Every month I go through precisely the same cycle, as regular as a woman’s period. I am depressed and fearful just before I leave for Brussels - depressed because I am going to spend so many days alone without daily and hourly contact with B and especially A; and fearful that I just won’t get enough good stories for the newsletter. The day of my trip is always horrible; I hate the travelling, I hate the waiting, I hate the delays. I always arrive here at this flat in a panic, feeling I need to rush off and find things out; I never feel very well and I usually have a headache; and then, to top everything, I start firing out phone calls only to find no one in their office (and usually imagine them all to be deliberately avoiding me). This trip I found myself falling asleep not long after 3 or 4 in the afternoon and sleeping more or less right through to the next morning, apart from occasional bouts of listening to radio programmes (one, an analysis by Frances Cairncross of environmental difficulties in GATT, was quite interesting.)
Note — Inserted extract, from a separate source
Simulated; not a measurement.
{"formula": "MgZnS2", "space_group": "Pmc2_1", "property": "point defect", "of": {"defect": "Mg on Zn's site"}, "method": {"name": "r²SCAN supercell at one k-point, searched from several starting structures in PBEsol, corrected for its size, and set against HSE06's band edges", "program": "VASP 6.6.1, with our DFT code for the band edges and the permittivity, and pydefect 0.10.1 for the correction"}, "notes": ["Charges from +2 to −2 were calculated, in a supercell of 48 atoms whose images lie 10.1 Å apart. There, at one mean-value k-point, away from Γ, VASP relaxed 17 defect structures with PBEsol, and then, with r²SCAN, the best at each charge that the defect held. A relaxation stops, often at its first step in the second functional, once it is predicted to gain under 4 meV more in the first or 8 meV in the second, and that gain is counted. One that runs out of steps may have up to 50 meV left. The size correction (after Kumagai and Oba) uses a static permittivity of 7.1 to 7.6 by axis.", "An electron that might trap itself beside it wasn't sought. Only the nearest neighbours are listed, so longer bonds may be left out. HSE06 often makes so wide a gap too narrow, by a few tenths of an eV or, in the widest, by over 2 eV, so levels may lie further from one edge or both than is given, and one just inside the true gap may be missed. The edges' error also passes into the formation energies of charged states, and of those with a shallow or localised carrier.", "The remaining notes are on the crystal's structure and ground state.", "The gap in r²SCAN is typically 20 to 30% too narrow, by our tests."], "values": {"host_band_gap_eV": 3.88, "stable_charges": [0], "transition_levels": [], "formation_energy_with_fermi_level_at_valence_band_top_eV": {"+2": 0.96, "0": 0.01}, "formation_energy_with_fermi_level_in_mid_gap_eV": 0.01, "growth_for_these_energies": {"favours_the_defect": "most", "chemical_potentials_from_elements_at_0_K_eV": {"Mg": -1.39, "Zn": 0.0}, "in_equilibrium_with": ["the phases into which the crystal would decompose, in its place", "solid MgS from the Materials Project", "solid ZnS from the Materials Project"]}}, "structure": {"cell": {"a": 3.906, "b": 6.795, "c": 6.368}, "sites": [["Mg", "2a", 0, 0.1708, 0], ["Zn", "2b", 0.5, 0.336, 0.5], ["S", "2a", 0, 0.1737, 0.3853], ["S", "2b", 0.5, 0.3434, 0.8679]], "relaxed_in": "r²SCAN", "starting_structure": "a calculated one from the Alexandria database"}, "ground_state": {"method": "r²SCAN", "program": "our DFT code", "energy_above_hull_meV_per_atom": 26, "magnetic_order": "none"}, "notes_on_the_results": {"notes": ["Aligned by the mean electrostatic potential, HSE06's valence-band top lies 0.45 eV below r²SCAN's, and its conduction-band bottom 0.13 eV above r²SCAN's, whose gap is 3.30 eV with the supercell's settings. Unless it is said below, a deep level stays put while those edges move, so its depth changes by that edge's shift.", "The defect is neutral at every Fermi level, with no level in the gap. No positive state was found to be stable in the gap (though the crossing (+2/0) lies only 0.48 eV inside the valence band).", "At a charge of 0, it has 4 S at 2.44 Å, where Zn had 4 S at 2.35 Å.", "These energies put the crystal 26 meV per atom above its competing phases of other formulas, which is within the functional's error, so it is taken as level with them, which narrows the chemical potentials' range or fixes them."], "on_the_method": {"known_error": "This sort of defect wasn't checked systematically, but donors' levels deeper than 0.1 eV were 0.4 eV from measured ones on average, and anion vacancies' 0.6 eV; formation energies were 0.5 eV off for Schottky and Frenkel pairs, nearly all in halides, and a like calculation of neutral oxygen vacancies was 0.8 eV off."}}, "run_times": {"this_property": ["Our DFT code, r²SCAN single point (8 atoms, 54 k-points): 7 s on 4 vCPUs (AMD EPYC).", "Our DFT code, HSE06 single point with band energies (8 atoms, 45 k-points, bands at 1 k-point): 25 s on 16 vCPUs (AMD EPYC).", "Our DFT code, r²SCAN single point with band energies (8 atoms, 128 k-points, bands at 4 k-points): 10 s on 4 vCPUs (AMD EPYC).", "Our DFT code, r²SCAN DFPT Γ-point phonons, permittivity and Born charges with their ground state (8 atoms, 54 k-points, further k-points of its own for the field's response): 44 s on 16 vCPUs (Intel Xeon).", "pydefect, finite-size charge corrections, 17 runs: 2 to 5 s each on 4 vCPUs (AMD EPYC), summing to 55 s.", "Its runs, timed or not, include those on the perfect crystal, and any on an element, but not those behind its hull of competing phases."]}}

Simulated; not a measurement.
{"formula": "NbW5", "space_group": "Cmmm", "property": "relaxed structure and formation energy", "method": {"name": "r²SCAN", "program": "dft", "known_error": "On alloys and other crystals with few anions or none in our tests, it missed measured formation enthalpies by 0.05 eV per atom and volumes by 1.5% on average. Its competing phases and elements may have used any of our builds. Put on one zero, their energies agreed within 0.13 meV per atom in nine of ten, but about one magnetic run in fifty ended in another state."}, "notes": ["A learned potential took the relaxation's first steps, and DFT finished it. No distortion of lower symmetry was looked for, except any that an order of spins or orbitals brings, so the crystal may be unstable against one.", "The values with spin–orbit coupling rest on a further run, with no atom moved. All the others leave it out.", "The hull is built from a list of measured and predicted phases of these elements, in the same method. Most of those were relaxed by a learned potential and then loosely by DFT, which in a few left the potential's cell as it was.", "In our tests the cohesive energies of 22 transition metals missed by 0.4 eV per atom on average, and a compound carries its elements' errors in proportion.", "The states at the Fermi level are averaged over about 0.1 eV.", "A label such as W1 counts that element's sites, in the structure's order.", "The formation energy is relative to bcc Nb and bcc W."], "structure": {"cell": {"a": 4.51, "b": 13.528, "c": 3.183}, "sites": [["Nb", "2a", 0, 0, 0], ["W", "2c", 0.5, 0, 0.5], ["W", "4i", 0, 0.3327, 0], ["W", "4j", 0, 0.1688, 0.5]], "relaxed_in": "r²SCAN", "before_relaxation": {"source": "a calculated one from the Open Quantum Materials Database", "space_group": "Cmmm", "cell": {"a": 4.534, "b": 13.588, "c": 3.197}, "sites": [["Nb", "2a", 0, 0, 0], ["W", "2c", 0.5, 0, 0.5], ["W", "4i", 0, 0.3329, 0], ["W", "4j", 0, 0.1687, 0.5]]}}, "values": {"formation_energy_eV_per_atom": -0.041, "energy_above_hull_meV_per_atom": 9, "cohesive_energy_eV_per_atom": 7.75, "band_gap_eV": 0.0, "states_at_fermi_level_per_eV_per_atom": 0.35, "unenhanced_sommerfeld_coefficient_mJ_per_K2_per_mol_of_atoms": 0.82, "density_g_per_cm3": 17.31, "volume_Å3_per_atom": 16.18, "magnetic_order": "none", "formation_energy_with_spin_orbit_eV_per_atom": -0.035, "band_gap_with_spin_orbit_eV": 0.0, "states_at_fermi_level_with_spin_orbit_per_eV_per_atom": 0.34, "dimensions_of_bonding": 3, "is_polar": false, "nearest_neighbours_Å": {"W–W": 2.73, "Nb–W": 2.76}, "neighbours": {"Nb": "12 W (4 at 2.76, 4 at 2.78 and 4 at 3.19 Å) and 2 Nb at 3.18 Å", "W1": "4 Nb at 2.76 Å and 10 W (4 at 2.77, 2 at 3.18 and 4 at 3.21 Å)", "W2": "12 W (8 at 2.73 to 2.77 and 4 at 3.18 Å) and 2 Nb at 3.19 Å", "W3": "12 W (6 at 2.73 to 2.76 and 6 at 3.15 to 3.21 Å) and 2 Nb at 2.78 Å"}, "lowest_mixture_of_other_formulas": [{"formula": "Nb3W17", "space_group": "R3m", "share_of_atoms": 0.833, "formation_energy_eV_per_atom": -0.042, "structure_is_from": "our own calculations"}, {"formula": "NbW3", "space_group": "Fm-3m", "share_of_atoms": 0.167, "formation_energy_eV_per_atom": -0.062, "structure_is_by_analogy": true}], "energy_above_that_mixture_meV_per_atom": 4}, "notes_on_the_results": {"notes": ["The crystal lies 9 meV per atom above another structure of this formula, one from Alexandria in space group Cmmm too but with its atoms arranged differently. That structure has a formation energy of −0.050 eV per atom and 16.2 Å³ per atom, and is listed with 6 atoms in its primitive cell. On its own mesh of k-points, that structure's gap is zero in r²SCAN.", "No lower state came from starting with parallel spins."]}, "run_times": {"relaxation_and_ground_state": ["The learned potential PET-MAD, first guess at the structure, which DFT may not use (6 atoms): 9 s on 4 vCPUs (AMD EPYC).", "r²SCAN single point, 5 runs (6 atoms): from 4 s (320 k-points, light settings) to 12 s (936 k-points) on 4 vCPUs (AMD EPYC), summing to 43 s.", "r²SCAN relaxation (6 atoms, 384 k-points, 6 steps): 16 s on 4 vCPUs (AMD EPYC).", "r²SCAN single point with band energies (6 atoms, 432 k-points, bands at 359 k-points): 7 s on 16 vCPUs (AMD EPYC).", "r²SCAN single point with density of states (6 atoms, 243 k-points, 1,944-point k-mesh for the density of states): 10 s on 4 vCPUs (AMD EPYC).", "r²SCAN+SOC single point with density of states (6 atoms, 243 k-points, 1,944-point k-mesh for the density of states): 18 s on 16 vCPUs (AMD EPYC).", "Together these used 12 vCPU-minutes."]}}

As my activity increases on the second day, so my spirits start to lift: a number of possible stories begin to present themselves; papers have fallen into my hands; and I have connected with one or two people on the telephone (and lunched with Brooks maybe). In the flat, I rapidly move into my routines which circulate around work, eating, sleeping, reading, doing yoga once a day, and listening to the radio. Once established, these satisfy and sustain me through the weekend. Then, usually, the second week hots up as I am on the trail of a number of stories, and have started writing articles.

This trip I’m having an unusually social weekend. I met up with Fiona, her sister and a few others in a vegetarian restaurant last night. The delightful restaurant was reached through a wholefood shop and was filled with plants. Tonight, there is a party with the same people; and tomorrow I shall meet up with Bente a delightful young Danish journalist who I met months ago but with whom I’ve only just established contact again.

Brooks has landed himself a plum new job as second European correspondent on a major new aviation journal edited out of the States. As I understand it, he has a full-time staff position and salary, plus some staff benefits (office and travel expenses), but he can manage to keep not only his strings going but his half share in the fortnightly newsletter for which he does all the editorial work. His second child, Camille, has settled down now and sleeps through the night.

Increasingly, I fear for the future of DGXVII. Many of the most impressive people are leaving for one reason or another, replacements seem to be 62 years old (as close to retirement as you can get), and policies being developed point to a diffusion of strategies into other broader areas. I am unsure whether a) this is a good thing for the Community b) this is a good thing for my newsletter. I will probably write an editorial on the subject soonish, and must make up my mind on what to say.

It is bitterly cold here today - there has been a snowstorm but the snow has not settled.

I read two books - ‘The Conservationist’ by Nadine Gordimer and ‘Indigo’ by Marina Warner.